At some point during the third act of Star Trek Into Darkness, I realized that I actually was bored. In the midst of whatever number it was of the countless series of over-energized set pieces which comprise the film, I realized that I actually had tuned out and mentally drifted away. When the movie was over, I dubbed it “okay, at best”. By the time I got home, I’d moved on through “let down” and fully into disappointment.
This wasn’t a Star Trek movie, it was another anonymous and disposable summer action flick that had managed to secure the brand for a little extra geek cachet, to assuage the hardcore niche while appealing to a wider audience that just wants to be sensorily barraged for over two hours.

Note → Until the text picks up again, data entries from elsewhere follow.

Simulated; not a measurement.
{"formula": "Th2B2C3", "space_group": "Pnnm", "property": "Seebeck coefficient against doping and temperature", "of": {"carriers": "electrons"}, "method": {"name": "Boltzmann equation at a constant relaxation time, on r²SCAN's bands with spin–orbit coupling", "program": "The DFT code and BoltzTraP2 26.3.1", "known_error": "In our tests on six undoped semimetals at 300 K, it had the wrong sign in four, and missed the measured coefficients by 9 to 177 μV/K. In later tests with the DFT code on ScAs and WSi₂, whose bands overlap by over 1 eV, it had the right signs, and missed their small coefficients by up to 7 μV/K. Our only test on a doped crystal whose bands overlap by over 0.1 eV in r²SCAN was Cu₃SbSe₄, which is really a semiconductor, and there it missed measured coefficients by up to 340 μV/K."}, "notes": ["Each mass is that of one parabolic band with as many electrons and the same conductivity or Seebeck coefficient. Those are of the electrons alone, and count the undoped crystal's own among them.", "The values without an axis are for grains of all orientations side by side.", "While one sign of carrier conducts, the coefficient depends on how the relaxation time changes with energy, and not on its length. The second set of values has scattering in proportion to the density of states, which in doped crystals missed measurements by more, nearly always falling short, and sometimes had the wrong sign. Among undoped semimetals it had the measured sign in CoSi, NbP, NbAs, TaAs and ScAs, but on r²SCAN's bands not in Fe₂VAl.", "Doping only moves the Fermi level in the static crystal's bands, which is crude at 10²¹ per cm³. Phonon drag and polarons are left out, and whether the crystal can be so doped or so heated isn't calculated."], "caution": "Some of these results are doubtful; see the notes after them.", "structure": {"cell": {"a": 3.997, "b": 13.129, "c": 3.66}, "sites": [["Th", "4g", 0.3571, 0.3562, 0], ["B", "4g", 0.3311, 0.0515, 0], ["C", "2a", 0, 0, 0], ["C", "4g", 0.3915, 0.1666, 0]], "relaxed_in": "r²SCAN", "starting_structure": "a calculated one from the Open Quantum Materials Database"}, "values": {"net_doping_per_cm3": [1e+18, 1e+19, 1e+20, 1e+21], "seebeck_coefficient_microvolt_per_K": {"300 K": [-18, -18, -18, -15], "600 K": [-28, -29, -29, -28], "900 K": [-33, -33, -34, -35]}, "seebeck_coefficient_with_scattering_by_density_of_states_microvolt_per_K": {"300 K": [-16, -16, -15, -11], "600 K": [-28, -28, -27, -23], "900 K": [-34, -34, -34, -32]}, "seebeck_coefficient_by_axis_microvolt_per_K": {"a": {"300 K": [-18, -18, -18, -15], "600 K": [-29, -29, -29, -27], "900 K": [-34, -35, -35, -34]}, "b": {"300 K": [-13, -13, -14, -14], "600 K": [-13, -14, -15, -22], "900 K": [-3, -3, -5, -20]}, "c": {"300 K": [-20, -20, -20, -17], "600 K": [-31, -31, -31, -32], "900 K": [-38, -38, -39, -42]}}, "conductivity_over_relaxation_time_1e18_per_ohm_m_s": {"300 K": [170, 170, 170, 200], "600 K": [170, 170, 180, 200], "900 K": [180, 180, 180, 200]}, "conductivity_over_relaxation_time_by_axis_1e18_per_ohm_m_s": {"a": {"300 K": [340, 340, 350, 400], "600 K": [340, 340, 350, 400], "900 K": [350, 350, 360, 400]}, "b": {"300 K": [34, 34, 34, 39], "600 K": [35, 35, 36, 40], "900 K": [39, 39, 39, 41]}, "c": {"300 K": [140, 140, 140, 160], "600 K": [140, 140, 140, 170], "900 K": [150, 150, 150, 170]}}, "undoped_seebeck_coefficient_microvolt_per_K": {"300 K": -18, "600 K": -28, "900 K": -33}, "undoped_seebeck_coefficient_with_scattering_by_density_of_states_microvolt_per_K": {"300 K": -16, "600 K": -28, "900 K": -34}, "undoped_seebeck_coefficient_by_axis_microvolt_per_K": {"a": {"300 K": -18, "600 K": -29, "900 K": -34}, "b": {"300 K": -13, "600 K": -13, "900 K": -3}, "c": {"300 K": -20, "600 K": -31, "900 K": -38}}, "undoped_conductivity_over_relaxation_time_1e18_per_ohm_m_s": {"300 K": 170, "600 K": 170, "900 K": 180}, "undoped_conductivity_over_relaxation_time_by_axis_1e18_per_ohm_m_s": {"a": {"300 K": 340, "600 K": 340, "900 K": 350}, "b": {"300 K": 34, "600 K": 35, "900 K": 39}, "c": {"300 K": 140, "600 K": 140, "900 K": 150}}, "undoped_carriers_of_each_sign_per_cm3": {"300 K": 1.4e+21, "600 K": 1.5e+21, "900 K": 1.6e+21}, "fermi_level_above_the_conduction_band_bottom_eV": {"300 K": [0.47, 0.47, 0.48, 0.55], "600 K": [0.47, 0.47, 0.48, 0.55], "900 K": [0.47, 0.47, 0.48, 0.55]}, "conductivity_mass_in_electron_masses": {"300 K": [0.34, 0.34, 0.35, 0.38], "600 K": [0.36, 0.36, 0.36, 0.39], "900 K": [0.38, 0.38, 0.38, 0.41]}, "seebeck_mass_in_electron_masses": {"300 K": [1.5, 1.5, 1.4, 1.3], "600 K": [1.4, 1.4, 1.4, 1.3], "900 K": [1.4, 1.4, 1.4, 1.3]}, "highest_power_factor_over_relaxation_time_1e10_W_per_m_K2_s": {"300 K": 5.8, "600 K": 16, "900 K": 25}, "doping_at_that_power_factor_per_cm3": {"300 K": 1e+20, "600 K": 8e+20, "900 K": 1e+21}, "seebeck_coefficient_at_that_power_factor_microvolt_per_K": {"300 K": -18, "600 K": -28, "900 K": -35}, "overlap_of_these_bands_eV": 0.97}, "ground_state": {"method": "r²SCAN", "program": "dft", "energy_above_hull_meV_per_atom": 0, "magnetic_order": "none"}, "notes_on_the_results": {"notes": ["The undoped crystal's own electrons and holes change the coefficient by 10 μV/K or more up to 10²¹ per cm³ at 300 K, up to 10²¹ at 600 K and up to 10²¹ at 900 K, and the second set's often at heavier doping and lower temperature too. Those values hang on the overlap, and on giving electrons and holes the same relaxation time. r²SCAN can close a real gap. HSE06 gives these bands no gap.", "The bands have an overlap of 0.97 eV, against an overlap of 0.97 eV without spin–orbit coupling. A narrow gap or an overlap can change much with the method, and these results with it. r²SCAN puts empty f bands too low and filled ones too high, so these results would be unreliable if the narrow f bands of Th lay near a band edge, which this calculation doesn't tell.", "Within 0.3 eV of their bottom, the conduction bands have minima at Γ (one valley) and at a point near k = (0.17, 0.39, 0.49) (4 valleys, 0.21 eV higher). Here k is in the reciprocal axes of the conventional cell. Valleys with a barrier of under 15 meV between them count as one.", "BoltzTraP2 interpolated the bands from 815 k-points that symmetry leaves distinct, and misses further points in and around the overlap by about 4 meV.", "If the real crystal has a gap, even HSE06 may leave it too narrow or closed, since the structure was relaxed without one, which can move the bonds that set it.", "The undoped values hang on the overlap, and the coefficient above all on the assumption that electrons and holes have the same relaxation time.", "The highest power factor is sought among the dopings of 10¹⁷ to 10²¹ per cm³ that give the coefficient the carriers' own sign, and leave the Fermi level within 0.5 eV of the overlap. At 900 K it is still rising at one of those limits. At 300, 600 and 900 K its coefficient is under 100 μV/K in size, so the carriers' own conduction of heat would leave a poor thermoelectric."]}, "run_times": {"this_property": ["r²SCAN+SOC single point with band energies, 4 runs (14 atoms, 288 k-points): from 51 s (bands at 268 k-points) to 88 s (bands at 281 k-points) on 16 vCPUs (Intel Xeon), summing to 4.5 min.", "BoltzTraP2, band interpolation and Boltzmann transport (14 atoms, 14 bands, 815 irreducible k-points): 24 s on 4 vCPUs (AMD EPYC).", "BoltzTraP2, band interpolation and search for valleys (14 atoms, 14 bands, 815 irreducible k-points): 18 s on 4 vCPUs (AMD EPYC).", "Together these used 76 vCPU-minutes."]}}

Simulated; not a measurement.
{"formula": "Bi6HfO8(PO4)2", "space_group": "C2", "property": "point defect", "of": {"defect": "Fe on Hf's site"}, "method": {"name": "HSE06 supercell at one k-point, with the atoms held where r²SCAN left them after a search in PBEsol, and corrected for its size", "program": "VASP 6.6.1, with our DFT code for the band gap and the permittivities, and pydefect 0.10.1 for the correction", "known_error": "Twelve levels of V to Ni in five semiconductors, none an oxide or halide, lay 0.2 eV too near the valence band on average and up to 0.75."}, "notes": ["Charges from +4 to −4 were calculated, in a supercell of 75 atoms whose images lie 11.3 Å apart. There, at one mean-value k-point, away from Γ, VASP relaxed 43 defect structures with PBEsol, and then, with r²SCAN, the best at each charge that the defect held. A relaxation stops, often at its first step in the second functional, once it is predicted to gain under 4 meV more in the first or 8 meV in the second, and that gain is counted. One that runs out of steps may have up to 50 meV left. The size correction (after Kumagai and Oba) uses a static permittivity of 19 to 47 by axis.", "Only the nearest neighbours are listed, so longer bonds may be left out.", "In such a compound of Bi, HSE06's gap may be too wide as well as too narrow, and the levels' depths err with it.", "The remaining notes are on the crystal's structure and ground state.", "With spin–orbit coupling a gap in r²SCAN is usually too narrow, so it needn't be nearer the real one than the gap without."], "caution": "Some of these results are doubtful; see the notes after them.", "values": {"host_band_gap_eV": 4.11, "stable_charges": null, "transition_levels": [{"charges": "+3/0", "above_valence_band_eV": null, "below_conduction_band_eV": null}, {"charges": "0/-1", "above_valence_band_eV": 0.7, "below_conduction_band_eV": 3.42}, {"charges": "-1/-2", "above_valence_band_eV": 2.99, "below_conduction_band_eV": 1.12}]}, "structure": {"cell": {"a": 15.581, "b": 5.458, "c": 11.429, "beta": 132.78}, "sites": [["Bi", "4c", 0.0089, 0, 0.3503], ["Bi", "4c", 0.1654, 0.4974, 0.6786], ["Bi", "4c", 0.1799, 0.5556, 0.0174], ["Hf", "2a", 0, 0.9827, 0], ["P", "4c", 0.1326, 0.4794, 0.2774], ["O", "2b", 0, 0.2493, 0.5], ["O", "2b", 0, 0.7638, 0.5], ["O", "4c", 0.0507, 0.6972, 0.166], ["O", "4c", 0.0683, 0.2427, 0.172], ["O", "4c", 0.1383, 0.4644, 0.4144], ["O", "4c", 0.1465, 0.7367, 0.8189], ["O", "4c", 0.1474, 0.2304, 0.8142], ["O", "4c", 0.1529, 0.9294, 0.058], ["O", "4c", 0.2486, 0.5017, 0.318]], "relaxed_in": "r²SCAN", "starting_structure": "a guess, made by putting other elements into another crystal's structure, and relaxing or resizing it with learned potentials"}, "ground_state": {"method": "r²SCAN", "program": "our DFT code", "energy_above_hull_meV_per_atom": 0, "magnetic_order": "none"}, "notes_on_the_results": {"notes": ["VASP then ran HSE06 on eight of the defect's structures and on the perfect cell, with the atoms held. Those are the states that were stable in r²SCAN or might become so, with any other spin that lay lowest in PBEsol but that neither of the two could hold, and the hybrid hasn't tested any other charge. The valence-band top is the perfect cell's highest level, moved by r²SCAN's step from its k-point to the true top, and the gap of 4.1 eV is HSE06's by our DFT code. These values leave out spin–orbit coupling, which narrows the ground state's gap by 0.35 eV.", "As the Fermi level rises through the gap, the defect's charge seems to go from +3 to 0, then −1, then −2. (+3/0) isn't settled: at a charge of +1, its electron might trap itself in so polar a crystal, and no distortion that would trap it was calculated. The charge of 0 may not be stable at all, since the state at a charge of +1 may lie lower. (0/−1) lies 0.70 eV above the valence-band top and 3.42 eV below the conduction-band bottom. (−1/−2) lies 2.99 eV above the valence-band top and 1.12 eV below the conduction-band bottom.", "Counting from the valence-band top, the study from r²SCAN's energies, in the same gap, has (+4/0) at 0.38 eV; (0/−1) at 1.41 eV; (−1/−2) at 3.27 eV. Not all of that study's levels are settled.", "At a charge of −2, with four unpaired electrons and 95% of the atoms' spin on one Fe, it has 4 O at 1.95 to 2.10 Å, where Hf had 6 O at 2.01 to 2.15 Å (of which 2 O are now 2.51 Å away). At a charge of −1, with five unpaired electrons and 87% of the atoms' spin on one Fe, it has 6 O at 1.89 to 2.33 Å, where Hf had 6 O at 2.01 to 2.15 Å. At a charge of 0, with four unpaired electrons and 90% of the atoms' spin on one Fe, it has 6 O at 1.79 to 2.10 Å, where Hf had 6 O at 2.01 to 2.15 Å. At a charge of +3, with one unpaired electron and 62% of the atoms' spin on one Fe, it has 6 O at 1.77 to 2.04 Å, where Hf had 6 O at 2.01 to 2.15 Å.", "In HSE06 some of the charge is in a band at a charge of +1, so that state is left out.", "At a charge of +3, HSE06 leaves a force of 0.9 eV/Å, net of any in the perfect cell, on an atom, so that state might gain up to some tenths of an eV by relaxing.", "Where Fe has a partly filled d or f shell, its levels are less sure, since its structures and spins come from semilocal functionals, and a hybrid too can misplace such a shell. At a charge of +2 a state with four unpaired electrons lay lowest in PBEsol, but had some of its charge in a band. So the one that was kept, with no unpaired electrons, may be an excited state, and that charge more stable than it seems.", "These further numbers aren't settled. Another state at a charge of +2 isn't counted, since a carrier is held only weakly or loosely, and a distortion that wasn't calculated might trap it. A state at a charge of +1 isn't counted, since some of the charge is in a band. If they are counted, then by HSE06's own states, at +4, +3, +2, +1, 0, −1 and −2, the metastable (+2/+1) lies 0.21 eV above the valence-band top, (+3/0) lies 0.29 eV above the valence-band top and the uncounted state at a charge of +2 misses being stable by 0.45 eV. The energy of so spread a hole depends on the cell. At its one k-point, the perfect crystal's highest filled level lies 0.05 eV below the valence-band top, and the hole gains up to 0.12 eV by exchange with itself.", "The remaining notes are on the crystal's structure and ground state.", "Without spin–orbit coupling, a wide gap in r²SCAN of an oxide of Bi is typically within about 10% of the measured edge of absorption."]}, "run_times": {"this_property": ["Our DFT code, r²SCAN single point (25 atoms, 24 k-points): 18 s on 4 vCPUs (AMD EPYC).", "Our DFT code, HSE06 single point with band energies (25 atoms, 24 k-points, bands at 1 k-point): 2.7 min on 16 vCPUs (AMD EPYC).", "Our DFT code, r²SCAN single point with band energies (25 atoms, 72 k-points, bands at 4 k-points): 15 s on 16 vCPUs (AMD EPYC).", "Our DFT code, r²SCAN DFPT Γ-point phonons, permittivity and Born charges with their ground state (25 atoms, 24 k-points, further k-points of its own for the field's response): 1.8 min on 16 vCPUs (AMD EPYC).", "Our DFT code, r²SCAN DFPT Γ-point phonons with their ground state (25 atoms, 120 k-points): 4.3 min on 16 vCPUs (AMD EPYC).", "pydefect, finite-size charge corrections, 55 runs: 2 to 3 s each on 4 vCPUs, summing to 2.1 min.", "Its runs, timed or not, include those on the perfect crystal, and the semilocal search for the defect's structures."]}}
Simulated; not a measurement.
{"material": "amorphous Al₅₀Y₃₈Zr₁₂ oxide", "nominal_atomic_percent": {"Al": 19.53, "O": 60.94, "Y": 14.84, "Zr": 4.69}, "how_its_cells_were_made": "The learned potential PET-MAD-S 1.6 cooled 6 melts of about 99 atoms (starting temperature 3500 to 4100 K) at 77 to 90 K/ps, with its pressure corrected to DFT's, to 45% of their starting temperature, and then to 300 K in a few ps. VASP, in r²SCAN+rVV10 without spin, then relaxed each glass's atoms and volume at 0 K. Springs kept the hot anions from pairing. So fast a quench leaves more disorder than a real glass has, and the composition may really crystallise or unmix.", "cells": 6, "density": {"method": "The volume that VASP's r²SCAN+rVV10 gave after the learned potential's quench.", "known_error": "It was 4% from the measured density (root mean square) in 45 oxide glasses and dense films.", "g_per_cm3": 4.32}, "thermal_conductivity": {"method": "Calculated by the harmonic theory of Allen and Feldman, in r²SCAN+rVV10 without spin, by our plane-wave PAW DFT code. That relaxed each cell's atoms again at its volume, to 0.003 eV/Å, and found its force constants by perturbation theory, at 500 eV and Γ. They were interpolated to 4×4×4 wavevectors, with the long-ranged forces of the Born charges. A mode's diffusivity sums its couplings to the others by the heat flux, and we gave that sum's delta function a Gaussian's standard deviation of 1.2 to 1.3 meV, which is four spacings of the lower half of the modes. The modes have Bose–Einstein statistics, and the structure is frozen at every temperature. Anharmonicity, the long free paths of sound waves, any electrons' heat and a film's interfaces are left out.", "known_error": "It usually reads low, and it failed its check on films. For about 55 bulk oxide glasses at room temperature, it gave a median 0.8 of the measured value, and 0.65 to 1.1 for eight in ten. About a quarter of those were measured as diffusivities, which we multiplied by our own heat capacities. For 19 oxide and nitride films the median was 0.8 too, but that range was 0.5 to 1.6, and it predicted the changes between one laboratory's films no better than assuming none. In–Zn and In–Ga–Zn oxides read 0.45 to 0.75, and no oxide of Hf or Zr could be checked. Other temperatures are nearly unchecked, and the cold values can be much lower still, as Si₃N₄'s was at 100 K.", "numerical_tests": "In tests on three to fourteen oxide cells each, other k-points, a higher cutoff or HSE06 moved the value at 300 K by under 2%. Twice the atoms moved Al₂O₃'s by 2%, and SiO₂'s by −1 ± 8%. VASP's force constants, with our own sum, agreed within 3% in two cells.", "cautions": ["Some of these results are doubtful; see the notes after them."], "at_300_k_w_per_m_k": 1.01, "its_standard_error_over_the_cells": 0.01, "by_cell_at_300_k_w_per_m_k": {"1": 0.999, "2": 0.988, "3": 1.05, "4": 1.06, "5": 1.01, "6": 0.982}, "thermal_diffusivity_at_300_k_mm2_per_s": 0.426, "by_temperature_w_per_m_k": {"100 K": 0.47, "150 K": 0.678, "200 K": 0.829, "250 K": 0.937, "300 K": 1.01, "400 K": 1.11, "500 K": 1.17, "600 K": 1.2}, "notes_on_the_results": {"cautions": ["In cell 6, some interpolated modes away from Γ are imaginary, and are left out."]}}, "minimum_thermal_conductivity": {"method": "Cahill and Pohl's formula, for comparison, with the speeds of sound from Voigt's averages of VASP's r²SCAN+rVV10 elastic constants. For those a learned potential proposed how the ions follow a strain.", "known_error": "For about 75 oxides and nitrides, the value at 300 K was a median 1.0 times the measured one, and 0.7 to 1.6 for eight in ten. Such cells' Young's moduli average about a fifth under the measured ones, so the speeds are probably a tenth low.", "longitudinal_and_transverse_speeds_km_per_s": [6.25, 3.36], "at_300_k_w_per_m_k": 1.1, "at_high_temperature_w_per_m_k": 1.3}, "thermodynamics": {"method": "Our harmonic sums over the same r²SCAN+rVV10 modes of our DFT code, at constant volume.", "known_error": "They weren't checked against measurements. They leave out anharmonicity, expansion, the glass transition and the configurational entropy.", "heat_capacity_j_per_g_k": {"100 K": 0.201, "150 K": 0.321, "200 K": 0.419, "250 K": 0.494, "300 K": 0.55, "400 K": 0.625, "500 K": 0.669, "600 K": 0.696}, "vibrational_entropy_at_300_k_j_per_k_and_mole_of_atoms": 17.2, "zero_point_energy_mev_per_atom": 76.2}, "vibrations": {"method": "Our sums over the same harmonic r²SCAN+rVV10 modes and Allen–Feldman diffusivities of our DFT code, with the cells pooled. A participation ratio is 1 where all atoms share a mode's energy equally.", "known_error": "They weren't checked against measurements. In four cells of various glasses, VASP's wavenumbers agreed within about 5 cm⁻¹ (root mean square). So small a cell describes the lowest band poorly, and overstates a localised mode's participation ratio.", "columns": ["per cent of the modes", "their mean diffusivity in mm²/s", "per cent of the conductivity at 300 K", "their mean participation ratio at Γ", "per cent of the infrared intensity at Γ, by the Born charges of every cell"], "by_wavenumber_per_cm": {"0 to 50": [0.9, 1.344, 3.9, 0.14, 0.1], "50 to 100": [4.5, 0.713, 10.3, 0.24, 0.9], "100 to 150": [7.7, 0.554, 13.6, 0.28, 1.9], "150 to 200": [8.6, 0.506, 13.4, 0.36, 3.3], "200 to 250": [8.5, 0.455, 11.5, 0.45, 5.1], "250 to 300": [8.2, 0.423, 9.9, 0.47, 7.2], "300 to 350": [7.9, 0.386, 8.2, 0.45, 7.6], "350 to 400": [7.2, 0.363, 6.6, 0.43, 7.2], "400 to 450": [7.0, 0.337, 5.5, 0.41, 10.3], "450 to 500": [6.4, 0.326, 4.5, 0.39, 8.2], "500 to 550": [5.3, 0.317, 3.3, 0.35, 7.1], "550 to 600": [4.6, 0.301, 2.5, 0.33, 6.1], "600 to 650": [4.4, 0.262, 1.9, 0.29, 6.6], "650 to 700": [4.2, 0.224, 1.4, 0.26, 7.2], "700 to 750": [4.3, 0.226, 1.3, 0.22, 7.3], "750 to 800": [4.2, 0.249, 1.2, 0.22, 5.9], "800 to 850": [3.3, 0.238, 0.8, 0.17, 4.3], "850 to 900": [2.1, 0.199, 0.4, 0.1, 2.4], "900 to 950": [0.7, 0.097, 0.1, 0.05, 0.9], "950 to 1000": [0.2, 0.055, 0.0, 0.02, 0.4]}}, "dielectric_response": {"method": "Perturbation theory in r²SCAN+rVV10 by our DFT code, on a shifted 2×2×2 mesh, with the ions' part from the harmonic modes at Γ. One soft mode can dominate that part in a cell, so these are medians over every cell.", "known_error": "These weren't themselves checked against measurements. In 356 oxide cells both constants were a median 2% above those of a method in VASP, whose static constant erred by about 25% against measured oxides. That one was 1.6 to 1.8 times too high for five of nine films with much La or Zr, and only 0.4 to 0.6 of the four highest measured constants, those of Nb₂O₅, SrTa₂O₆, LaLuO₃ and a bismuth borate.", "electronic_dielectric_constant": 3.48, "static_dielectric_constant": 13.5, "mean_born_charges_e": {"Al": 2.76, "O": -2.14, "Y": 3.69, "Zr": 4.62}}, "run_times": ["r²SCAN+rVV10 relaxation, perturbation theory with a field and Allen–Feldman sums in our DFT code, 6 runs (97 to 100 atoms): 385 to 467 s each on 16 vCPUs (AMD EPYC)."]}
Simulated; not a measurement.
{"formula": "Rb5TlS4", "space_group": "Pmmn", "property": "relaxed structure and formation energy", "method": {"name": "r²SCAN+rVV10", "program": "dft"}, "notes": ["A learned potential took the relaxation's first steps, and DFT finished it. No distortion of lower symmetry was looked for, except any that an order of spins or orbitals brings, so the crystal may be unstable against one.", "The values with spin–orbit coupling rest on a further run, with no atom moved. All the others leave it out.", "The hull is built from a list of measured and predicted phases of these elements, in the same method. Most of those were relaxed by a learned potential and then loosely by DFT, which in a few left the potential's cell as it was.", "Without spin–orbit coupling, which lowers free atoms of Tl, Pb, Bi and Po, the cohesive energy is too high.", "A label such as Rb1 counts that element's sites, in the structure's order.", "The formation energy is relative to bcc Rb, hcp Tl and orthorhombic S₈.", "Our list of phases has no other structure of this formula, so none was compared.", "The gap in r²SCAN+rVV10 is typically 20 to 30% too narrow, by our tests."], "structure": {"origin_choice": 2, "cell": {"a": 9.609, "b": 10.082, "c": 7.852}, "sites": [["Rb", "2a", 0.25, 0.25, 0.1518], ["Rb", "8g", 0.0101, 0.5567, 0.2634], ["Tl", "2b", 0.25, 0.75, 0.7846], ["S", "4e", 0.25, 0.5377, 0.9685], ["S", "4f", 0.5263, 0.25, 0.3961]], "relaxed_in": "r²SCAN+rVV10", "before_relaxation": {"source": "a calculated one from the Alexandria database", "space_group": "Pmmn", "origin_choice": 2, "cell": {"a": 9.835, "b": 10.266, "c": 7.892}, "sites": [["Rb", "2a", 0.25, 0.25, 0.1568], ["Rb", "8g", 0.0087, 0.5546, 0.2614], ["Tl", "2b", 0.25, 0.75, 0.7849], ["S", "4e", 0.25, 0.5368, 0.9688], ["S", "4f", 0.5273, 0.25, 0.3956]]}}, "values": {"formation_energy_eV_per_atom": -1.068, "energy_above_hull_meV_per_atom": 51, "cohesive_energy_eV_per_atom": 2.95, "band_gap_eV": 1.96, "gap_is_direct": true, "least_direct_gap_eV": 1.96, "density_g_per_cm3": 3.32, "volume_Å3_per_atom": 38.03, "magnetic_order": "none", "formation_energy_with_spin_orbit_eV_per_atom": -1.065, "band_gap_with_spin_orbit_eV": 1.97, "least_direct_gap_with_spin_orbit_eV": 1.97, "dimensions_of_bonding": 3, "is_polar": false, "nearest_neighbours_Å": {"Tl–S": 2.58, "Rb–S": 3.24}, "neighbours": {"Rb1": "4 S (2 at 3.24 and 2 at 3.28 Å) [RbS₄ tetrahedron, angles 105 to 127°]", "Rb2": "4 S at 3.24 to 3.31 Å [RbS₄, with angles of 80 to 132°]", "Tl": "4 S at 2.58 Å [TlS₄ tetrahedron]", "S1": "1 Tl at 2.58 Å and 5 Rb (3 at 3.24 and 2 at 3.27 Å)", "S2": "1 Tl at 2.58 Å and 5 Rb (3 at 3.28 and 2 at 3.31 Å)"}, "shortest_distances_of_other_pairs_Å": {"Rb–Rb": 3.89, "Rb–Tl": 3.99}, "lowest_mixture_of_other_formulas": [{"formula": "Rb9Tl2S7", "space_group": "P2_1", "share_of_atoms": 0.9, "formation_energy_eV_per_atom": -1.12, "structure_is_by_analogy": true}, {"formula": "Rb2S2", "space_group": "P-62m", "share_of_atoms": 0.1, "formation_energy_eV_per_atom": -1.103, "structure_is_from": "the Materials Project"}], "energy_above_that_mixture_meV_per_atom": 51}, "notes_on_the_results": {"notes": ["The relaxed crystal is itself among the listed phases, one from Alexandria.", "No moments survive from a start with parallel spins.", "The band gap is direct, at Γ."], "on_the_method": {"known_error": "On compounds with a large volume per atom in our tests, it missed measured formation enthalpies by 0.06 eV per atom and volumes by 1.7% on average. Its competing phases and elements may have used any of our builds. Put on one zero, their energies agreed within 0.13 meV per atom in nine of ten, but about one magnetic run in fifty ended in another state."}}, "run_times": {"relaxation_and_ground_state": ["The learned potential PET-MAD, first guess at the structure, which DFT may not use (20 atoms): 10 s on 4 vCPUs (AMD EPYC).", "r²SCAN+rVV10 single point (20 atoms, 3×3×3 k-mesh, spin-polarised): 12 s on 16 vCPUs (Intel Xeon).", "r²SCAN+rVV10 single point (20 atoms, 12 k-points): 16 s on 4 vCPUs (Intel Xeon).", "r²SCAN+rVV10 relaxation, 2 runs (20 atoms): 7 s (54 k-points, 2 steps) and 24 s (3×3×3 k-mesh, 5 steps) on 16 vCPUs.", "r²SCAN+rVV10 single point with band energies, 2 runs (20 atoms, 3×3×3 k-mesh): 8 s (bands at 47 k-points) and 9 s (bands at 4 k-points) on 16 vCPUs.", "r²SCAN+rVV10+SOC single point with band energies (20 atoms, 12 k-points, bands at 13 k-points): 33 s on 16 vCPUs (Intel Xeon).", "Together these used 27 vCPU-minutes."]}}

Sound and fury signifying not nothing, but surely very little.
There’s nothing inherently wrong with a summer blockbuster full of sound and fury, but there’s no reason for it to be called Star Trek.
I felt mostly as if I had been forced to watch a Transformers-era Michael Bay picture, and then understood why when I discovered that Roberto Orci and Alex Kurtzman wrote his Transformers movies, and I wept into the nostalgia for my Star Trek-infused youth.
Lost in all of this pressing need to be on the go and on the move at all times was the room for when “nothing happens”, those spaces in which “nothing happens” typically being where most of the real stuff actually happens in a story. I find myself comparing the Orci/Kurtzman approach to story to that of, say, Joss Whedon, who mostly views set pieces as the connective tissue between the “nothing happens” parts where things actually happen. In comparison, Orci, Kurtzman, and Lindeloff seem to view the “nothing happens” parts as the connective tissue between set pieces, and is meant to be dispensed with as quickly, artlessly, and emptily as possible. Mostly by employing shorthand. Signifiers rather than the significant.
You can’t structure a story, a good one anyway, around shorthand and set pieces. Every writer (of summer blockbusters, to be sure) should know how to use both tools. At some point, however, you need to provide the room for actual storytelling. (Somewhat relatedly, see also Anna Pinkert’s thoughts on how “metaphor and allegory are different”.)
It didn’t help that so much of the script relied upon contrivance and convenience. These, too, are tools a writer can’t help but use. There’s a difference, though, between using them and making them central to your entire endeavor. Scotty quits, only to just happen to end up on the very ship that later will attack the Enterprise, allowing him to act as saboteur later on. Khan’s blood just happens to be regenerative and McCoy just happens to notice this fact, allowing him to revive the dead Kirk later on. No real-feeling universe behaves this way as a matter of routine, even one reliant on the suspension of disbelief.
Further, while I’m okay with reference — and when you’ve rebooted a universe, employing it is inevitable — at some point it becomes self-defeating. Fans and writers (and writers who are fans, and fans who are writers), especially in genre, of course end up spitballing “wouldn’t it be cool if…” scenarios. Good writers ultimately discard them as too cute, as too clever for their own sake and move on to something else, unless there’s something truly and meaningfully interesting to mine there. But at some point the too cute and too clever reference sabotages itself and its surroundings and becomes about the reference rather than about the present moment before us. It’s cute to have Kirk run into the warp chamber to save the ship, and have dialogue which echoes that from Star Trek II: Wrath of Khan, but it makes the scene about that reference and not about itself.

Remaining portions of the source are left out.